NARRATOR: But perhaps it's easiest to start by looking at the different contexts in which linguistic creativity can occur. This range includes high literary art--

SPEAKER 1: O, Romeo, Romeo where for art thou Romeo.

SPEAKER 2: Tiger, tiger burning bright, in the forest of the night.

NARRATOR: And also everyday communication.

GROUP: Education shouldn't be a debt sentence. Education shouldn't be a debt sentence.

SPEAKER 1: People found guilty of not using punctuation deserve the longest sentence possible.

NARRATOR: We can also look at the wide range of ideas and practices that creativity can involve.

SPEAKER 2: Poetic, dramatic, literariness, aesthetic.

GROUP: Foregrounding, defamiliarization, artful, playful, imaginative, translating, adapting, revising, remixing, repeating, recycling, repeating, performance, participation, evaluation, critique.

NARRATOR: Across all these definitions, a few key ideas crop up again and again. Creativity is seen as something which is new or novel, which is valued, and which is appropriate to its context. But even pinning it down to these key ideas just leads to further questions.

SPEAKER 1: What does it mean to be novel?

SPEAKER 2: What counts as being appropriate?

SPEAKER 1: How can we judge value?

SPEAKER 2: And who decides?

NARRATOR: So how do we take an analytical approach to creativity? We can start by thinking of it in terms of three different aspects. We can look at it in terms of its products.

SPEAKER 1: Tiger, tiger burning bright, in the forests of the night.

NARRATOR: In terms of the processes it involves.

SPEAKER 2: A lamb walks into a baaaa.

NARRATOR: And in terms of the purposes to which it is put.

When we study it, we can focus on different elements of the phenomenon. And we can use different lenses to do this. We can use a textual lens to look at how language is manipulated in various ways to create a particular effect.

SPEAKER 1: Tiger, tiger burning bright, in the forests of the night.

NARRATOR: We can use a contextual lens to examine how meaning is tied to the social, cultural, and historical context in which the communication takes place. And we can use a critical lens to examine the values and assumptions that are embedded in the context. For example, we can look at how value is assigned to active creativity, and the implications this has for society.

SPEAKER 2: 45 once, 45 twice, sold at 45 million.

NARRATOR: So where does this leave us?
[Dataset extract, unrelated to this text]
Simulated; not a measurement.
{"formula": "SbF3", "space_group": "Imm2", "property": "refractive index and optical absorption", "method": {"name": "r²SCAN+rVV10 by independent particles, moved to HSE06's gap, without excitons, local fields, phonons or spin–orbit coupling", "program": "dft", "known_error": "In our tests on 54 crystals with direct gaps over 1.2 eV, it missed the refractive index measured below the gap by 3% on average, while Abbe numbers were about a quarter too high, and absorption near the edge was often only half the measured."}, "notes": ["Local fields would lower the index and the absorption most for light polarised perpendicular to its chains. If p, d or f levels of Sb form a band edge, spin–orbit coupling mixes them, which can shrink the spread between polarisations.", "The onsets rest on HSE06's gap, which is too narrow in such halides, and leave out excitons, which lower a real edge and so take back part of that error. In our tests on five, that gap lay from 1.5 eV under the measured edge of absorption to 0.3 above it.", "Coordinates of k are in the reciprocal axes of the conventional cell.", "The remaining notes are on the crystal's structure and ground state.", "The gap of a halide in r²SCAN+rVV10 is typically 25 to 35% too narrow, by our tests."], "values": {"refractive_index_at_long_wavelengths": 1.69, "electronic_permittivity": 2.84, "refractive_index_at_589_nm": 1.71, "refractive_index_at_589_nm_by_polarisation": {"along a": 1.76, "along b": 1.73, "along c": 1.64}, "birefringence_at_long_wavelengths": 0.108, "birefringence_at_589_nm": 0.118, "abbe_number": 40, "onset_of_direct_absorption_at_1_per_μm_eV": 6.74, "onset_above_band_gap_eV": 0.11, "onset_of_direct_absorption_at_10_per_μm_eV": 6.94, "direct_absorption_at_589_nm_per_μm": 0, "efficiency_of_an_ideal_solar_cell_0.5_μm_thick_by_direct_absorption_percent": 0.0}, "measured": ["Measured on SbF3 (Ama2): refractive index 1.62 (at 589 nm, middle principal value).", "Measured on SbF3 (Ama2): refractive index 1.615 (powder, at 589 nm, middle principal value, grain immersion in white light).", "Measured on SbF3 (Ama2): refractive index 1.574 (at 589 nm, least principal value).", "Measured on SbF3 (Ama2): refractive index 1.629 (powder, at 589 nm, greatest principal value, grain immersion in white light)."], "structure": {"cell": {"a": 3.994, "b": 6.604, "c": 4.648}, "sites": [["Sb", "2a", 0, 0, 0], ["F", "2b", 0, 0.5, 0.3381], ["F", "4d", 0, 0.219, 0.7204]], "relaxed_in": "r²SCAN+rVV10", "starting_structure": "a calculated one from the Alexandria database"}, "ground_state": {"method": "r²SCAN+rVV10", "program": "dft", "energy_above_hull_meV_per_atom": 7, "magnetic_order": "none"}, "notes_on_the_results": {"notes": ["Every transition is moved up by 0.90 eV, which makes the least direct gap 6.74 eV, as in HSE06. The band gap in HSE06 is 6.63 eV, and without phonons nothing is absorbed between the two.", "The transition across r²SCAN+rVV10's least direct gap, at the zone-boundary point k = (0, 1, 0), is allowed: its Kane energy 2|p|²/m is 2.72 eV, as a mean over polarisations (0.00 along a, 8.2 along b and 0.00 along c).", "Some polarisation reaches 1 per μm at 6.74 eV, and at 6.93 eV all of them do, a spread of 0.19 eV. By axis, it is first reached at 6.93 eV along a, 6.74 eV along b and 6.92 eV along c.", "Up to 14 eV, the mean ε₂, smoothed by 0.1 eV, has peaks of 6.9 at 7.3 eV, 4.4 at 8.1 eV and 6.3 at 9.4 eV.", "Spin–orbit coupling, which is left out, narrows the band gap by 0.10 eV, but hardly changes the least direct one.", "The remaining notes are on the crystal's structure and ground state.", "The crystal lies 7 meV per atom above another structure of this formula, a measured one (COD 1527327) in space group Ama2."]}, "run_times": {"this_property": ["HSE06 single point with band energies (4 atoms, 75 k-points, bands at 7 k-points): 5 s on 16 vCPUs (Intel Xeon).", "r²SCAN+rVV10 single point with independent-particle optics (4 atoms, 288 k-points, 144-point k-mesh for the optics, 33 bands, k·p interpolation between the k-points): 20 s on 4 vCPUs (Intel Xeon).", "r²SCAN+rVV10 single point with independent-particle optics (4 atoms, 288 k-points, 1 k-point for the optics, 10 empty bands): 12 s on 4 vCPUs (Intel Xeon).", "Together these used 3.5 vCPU-minutes."]}}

When people talk of something being creative, what they're usually doing is making a value judgment, and usually a specifically positive value judgment. A highly--

SPEAKER 1: Creative--

SPEAKER 2: Piece of work--

NARRATOR: Sets his--

SPEAKER 1: Creative

SPEAKER 2: Spirit in motion.

NARRATOR: Looking for--

SPEAKER 1: Creative--

SPEAKER 2: Alternatives.

NARRATOR: Tokyo's a great--

SPEAKER 1: Creative--

SPEAKER 2: City--

NARRATOR: An all around--

SPEAKER 1: Creative--

SPEAKER 2: Thinker.

NARRATOR: She's a unique--

SPEAKER 1: Creative--

SPEAKER 2: Artist.

NARRATOR: People take a number of different positions about how exactly it should be studied. For example, whether the focus should be more on the product of creativity, or on its process.

SPEAKER 1: Tiger, tiger burning bright, in the forests of the night.
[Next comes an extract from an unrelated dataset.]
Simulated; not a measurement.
{"formula": "LiGaTe2", "space_group": "I-42d", "property": "Raman spectrum", "method": {"name": "harmonic modes at Γ, from force constants by displacements in r²SCAN+rVV10, and Born charges and Raman tensors by perturbation theory in r²SCAN, with Placzek's formula for a powder's areas at 532 nm and 300 K, off resonance", "program": "The DFT code, with our own scripts for the modes, their symmetries and their areas", "known_error": "In our tests on 40 insulators, half of 110 measured Raman lines were met within 1.4%, and nine in ten within 7%; the line of largest area was the one that is measured strongest in 8 of 10 crystals (whose spectra we took from memory), and no efficiency was set against a measured one."}, "notes": ["Strongest means of largest area. Widths aren't calculated, and a narrow line may stand taller.", "Only a few kinds of bond are examined in naming a mode's motion, so it may also stretch others.", "Stability away from Γ wasn't calculated.", "The values leave out spin–orbit coupling.", "The remaining notes are on the crystal's structure and ground state.", "The gap in r²SCAN+rVV10 is typically 20 to 30% too narrow, by our tests.", "With spin–orbit coupling a gap in r²SCAN+rVV10 is usually too narrow, so it needn't be nearer the real one than the gap without."], "caution": "Some of these results are doubtful; see the notes after them.", "structure": {"cell": {"a": 6.335, "c": 11.754}, "sites": [["Li", "4a", 0, 0, 0], ["Ga", "4b", 0, 0, 0.5], ["Te", "8d", 0.2654, 0.25, 0.125]], "relaxed_in": "r²SCAN+rVV10", "starting_structure": "a calculated one from the Materials Project"}, "values": {"lines_allowed_by_symmetry": 13, "strongest_line_cm-1": 120, "strongest_line_percent_of_area": 48, "strongest_line_efficiency_1e-9_per_cm_per_sr": 2200, "total_efficiency_1e-9_per_cm_per_sr": 4700, "lines": [{"frequency_cm-1": 49, "symmetry": "E", "area_percent_of_strongest": null, "kinetic_energy_and_motion": "Te 88%"}, {"frequency_cm-1": 76, "symmetry": "B2", "area_percent_of_strongest": 24, "kinetic_energy_and_motion": "Te 74%, Ga 22%"}, {"frequency_cm-1": 77, "symmetry": "E", "area_percent_of_strongest": 47, "kinetic_energy_and_motion": "Te 68%, Ga 31%"}, {"frequency_cm-1": 87, "symmetry": "B1", "area_percent_of_strongest": 8, "kinetic_energy_and_motion": "Te 73%, Ga 22%"}, {"frequency_cm-1": 120, "symmetry": "A1", "area_percent_of_strongest": 100, "kinetic_energy_and_motion": "Te 100%"}, {"frequency_cm-1": 194, "symmetry": "B2", "area_percent_of_strongest": 5, "kinetic_energy_and_motion": "Ga 57%, Te 43%; stretches Ga–Te"}, {"frequency_cm-1": 200, "symmetry": "E", "area_percent_of_strongest": 5, "kinetic_energy_and_motion": "Ga 62%, Te 38%; stretches Ga–Te"}, {"frequency_cm-1": 202, "symmetry": "B1", "area_percent_of_strongest": 2, "kinetic_energy_and_motion": "Ga 75%, Te 24%; stretches Ga–Te"}, {"frequency_cm-1": 210, "symmetry": "E", "area_percent_of_strongest": 1, "kinetic_energy_and_motion": "Ga 78%, Te 22%; stretches Ga–Te"}, {"frequency_cm-1": 308, "symmetry": "B2", "area_percent_of_strongest": 5, "kinetic_energy_and_motion": "Li 94%; stretches Li–Te"}, {"frequency_cm-1": 321, "symmetry": "E", "area_percent_of_strongest": "<1", "kinetic_energy_and_motion": "Li 97%; stretches Li–Te"}, {"frequency_cm-1": 323, "symmetry": "B1", "area_percent_of_strongest": "<1", "kinetic_energy_and_motion": "Li 95%; stretches Li–Te"}, {"frequency_cm-1": 324, "symmetry": "E", "area_percent_of_strongest": 9, "kinetic_energy_and_motion": "Li 96%; stretches Li–Te"}], "optical_modes_by_where_symmetry_allows_them": {"Raman": "A1 + 3B1", "Raman and infrared": "3B2 + 6E", "neither Raman nor infrared": "2A2"}, "mean_electronic_permittivity": 6.66}, "ground_state": {"method": "r²SCAN+rVV10", "program": "dft", "energy_above_hull_meV_per_atom": 0, "magnetic_order": "none"}, "notes_on_the_results": {"notes": ["Its lines under 50 cm⁻¹ aren't counted among the strongest, in the shares or in the efficiencies. They lie close to the laser's own line, and their areas go nearly as the inverse square of an unsure frequency. As calculated, and in percent of the strongest line above 50 cm⁻¹, the area is 40 at 49 cm⁻¹.", "In the vibration at 120 cm⁻¹, with the largest move of an atom taken as 0.1 Å, the first-order changes of length include +0.06 Å for Ga–Te (2.62 Å long) and −0.06 Å for Li–Te (2.74 Å long).", "With a least direct gap of only 2.23 eV in r²SCAN+rVV10, the Raman strengths are rough, and in our test a gap of 1.2 eV gave ZnO the wrong strongest line. They grow fast as a gap narrows, so any error in the gap shows in them, and a laser of 2.33 eV that is near the real gap, or above it, gives other strengths, by resonance.", "Polar modes are given at their transverse frequencies, with only the Raman area that is scattered within about 15 cm⁻¹ of those. Their longitudinal and oblique waves scatter at other frequencies, up to 345 cm⁻¹, and are left out of the lines, the total and the shares."]}, "run_times": {"this_property": ["r²SCAN+rVV10 finite-difference Γ-point phonons with their ground state (8 atoms, 75 k-points): 34 s on 16 vCPUs (AMD EPYC).", "r²SCAN DFPT permittivity and Born charges with their ground state (8 atoms, 75 k-points, further k-points of its own for the field's response): 29 s on 4 vCPUs (Intel Xeon 6975P-C).", "r²SCAN DFPT Raman tensors and χ⁽²⁾ with their ground state (8 atoms, 4×4×4 k-mesh, 6×6×6 k-mesh for the density and further k-points of its own for the field's response): 53 s on 16 vCPUs (AMD EPYC).", "Together these used 25 vCPU-minutes."]}}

NARRATOR: But despite these differences, it remains a very important topic for people from a wide range of disciplines.

SPEAKER 1: And the reasons for this are because of the key roles it plays in human communication.

SPEAKER 2: The fact that it's a way of making what we say or write stand out. Of initiating and responding to change.

NARRATOR: And ultimately, of organizing our understanding and experience of the social world.